An Austrian pianist
and composer, a child prodigy
and one of the foremost interpreters of Beethoven
in the early twentieth century. He was the first to record all 32 Beethoven sonata
His style is spare and exact; not at all flamboyant. He was a chubby, well-living man, not the image of a romantic pianist. Schönberg said of his performances, "But when he played, there was a cathedral-like silence in the auditorium... his concerts were not circuses; they were communions. And when the audience dispersed, it was with a feeling of having been cleansed."
Schnabel was born on 17 April 1882 in Lipnik in Austria, moved to Vienna in 1889, and Berlin in 1900. He fled the Nazi régime and in 1939 settled in America, becoming a US citizen in 1944. When the War ended he settled in Switzerland and died there, in Axenstein, on 15 August 1951. He married the contralto Therese Behr in 1905, and their son Karl Ulrich Schnabel (b. 1909) was also a pianist.
Between 1891 and 1897 his teacher in Berlin was Theodor Leschetizky (1830-1915), who also taught Ignacy Paderewski, and who was himself a pupil of Carl Czerny and therefore at two removes from Beethoven himself.

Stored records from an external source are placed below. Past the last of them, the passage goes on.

AgPAsN (C2), ordered C2 structure with 50% unlike-atom pairs | rMS-RPBEl (remark: doubtful: it includes the strain energy of another functional's geometry) | ΔH$_{f}$ 0.27 eV/atom
Pb$_{4}$CdS$_{5}$ (R$\bar{3}$m) | SOGGA11 (remark: doubtful: it includes the strain energy of another functional's geometry) | ΔH$_{f}$ -0.45 eV/atom
Sn$_{2}$HgS$_{3}$ (I4/mmm) | r²SCAN+rVV10 | ΔH$_{f}$ -0.39 eV/atom
Hf4ZnIn3 (I4/mmm) | BEEF-vdW | ΔH$_{f}$ -0.10 eV/atom
ordered Hg$_{0.5}$Zn$_{0.5}$SnSb$_{2}$ (Aem2) | DFT-HSE06 (remark: doubtful: it includes the strain energy of another functional's geometry) | ΔH$_{f}$ -0.05 eV/atom
LiNbRhTl (F$\bar{4}$3m) | DFT-HSE06 | ΔH$_{f}$ -0.30 eV/atom
CsLaPbF6 (P321), P3 order with 40% unlike pairs | DFT-r2SCAN | ΔH$_{f}$ -3.51 eV/atom
TaNb$_{2}$Mo$_{3}$ (I4/mmm) | DFT-r2SCAN | ΔH$_{f}$ -0.15 eV/atom
Zr$_{2}$V$_{2}$C$_{3}$ (C2/m) | DFT (LDA) (remark: doubtful: it includes the strain energy of another functional's geometry) | ΔH$_{f}$ -0.75 eV/atom
TiFePt$_{2}$ (I4/mmm) | optB86b-vdW | ΔH$_{f}$ -0.70 eV/atom
WRu$_{2}$Ni$_{3}$Al$_{4}$ (P4mm) | DFT (LDA) (remark: doubtful: it includes the strain energy of another functional's geometry) | ΔH$_{f}$ -0.52 eV/atom
K2CdGeSe3S (Cmm2) | DFT-HSE06 | ΔH$_{f}$ -0.91 eV/atom
W$_{2}$Sn$_{3}$S$_{2}$Se$_{8}$ (P3m1) | DFT (LDA) (remark: doubtful: it includes the strain energy of another functional's geometry) | ΔH$_{f}$ -0.28 eV/atom
MgAl$_{2}$GeO$_{6}$ (P$\bar{3}$m1) | r²SCAN+D3(BJ) | ΔH$_{f}$ -2.73 eV/atom
CaCoNi$_{3}$O$_{8}$ (R$\bar{3}$m) | DFT-HSE06 | ΔH$_{f}$ -1.29 eV/atom
Lu5Se4S (I4/mmm) | DFT-HSE06 (remark: doubtful: it includes the strain energy of another functional's geometry) | ΔH$_{f}$ -1.78 eV/atom
TiBi$_{2}$FeO$_{6}$ (R$\bar{3}$) | vdW-DF-C09 | ΔH$_{f}$ -1.89 eV/atom
In$_{4}$AlN$_{3}$As$_{2}$ (Cm) | DFT-HSE06 (remark: doubtful: it includes the strain energy of another functional's geometry) | ΔH$_{f}$ -0.12 eV/atom
Nb2TaVGe2 (Immm) | TPSS (remark: doubtful: it includes the strain energy of another functional's geometry) | ΔH$_{f}$ -0.45 eV/atom
Sc$_{4}$GeAsTe$_{2}$ (P2/m) | PET-OMat-S (machine-learned potential) | ΔH$_{f}$ -1.18 eV/atom
Y$_{3}$As$_{4}$ (I$\bar{4}$3d) | PET-OMat-S (machine-learned potential) | ΔH$_{f}$ -1.12 eV/atom
YAu$_{2}$Cu$_{3}$O$_{6}$ (C2/m) | DFT-PBEsol | ΔH$_{f}$ -0.91 eV/atom
Ba5Mg (C2/m) | SOGGA | ΔH$_{f}$ 0.01 eV/atom
ordered W$_{0.5}$Mo$_{0.5}$O$_{3}$ (P4/mmm) | MS2 (remark: doubtful: it includes the strain energy of another functional's geometry) | ΔH$_{f}$ -2.03 eV/atom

| formula | system | functional | remark | piezoelectric charge coefficient (d33) [pm/V] | piezoelectric charge coefficient (d31) [pm/V] | piezoelectric charge coefficient (d15) [pm/V] | effective piezoelectric coefficient d33,f of a clamped film along c [pm/V] |
|---|---|---|---|---|---|---|---|
| wurtzite AlN with Mg on 8.33% of the cation sites and Sn on 8.33% of the cation sites | stress-free, one quasi-random Al40Mg4Sn4N48 cell, single domain | PBEsol | the same calculation in r2SCAN+rVV10 missed its lab check | 7.5 | -3.1 | -3.9 | 5.43 |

Leschetizky famously declared to the 12-year-old, "You will never be a pianist, for you are a musician."
His public début was in 1890, in Berlin, aged eight. From 1912 he began recitals in collaboration with other great performers, such as Carl Flesch, Emanuel Feuermann, Pablo Casals, Joseph Szigeti, and Paul Hindemith.
His recording career began in 1930, and he did all the Beethoven sonatas for HMV, a series he had first performed for the composer's hundredth anniversary in 1927 in Berlin, and which he was to repeat in Berlin in 1932 and London 1934. He also did centenary recitals of Schubert Lieder with his wife in 1928. He recorded until the end of his life.
Although the range of composers he played was narrow and traditional - Beethoven, Schubert, Mozart, Brahms, and Bach - his own compositions were quite modern, including an atonal style. He wrote a piano concerto (1901), three symphonies (No. 1 in 1946, premièred in Minneapolis), and five string quartets. Schnabel taught at Berlin from 1925 to 1933, and in Michigan in the 1940s.
He said, "I am attracted only to music which I consider to be better than it can be performed. Therefore I feel (rightly or wrongly) that unless a piece of music presents a problem to me, a never-ending problem, it does not interest me much."
Noded to the accompaniment of Schnabel playing Bach.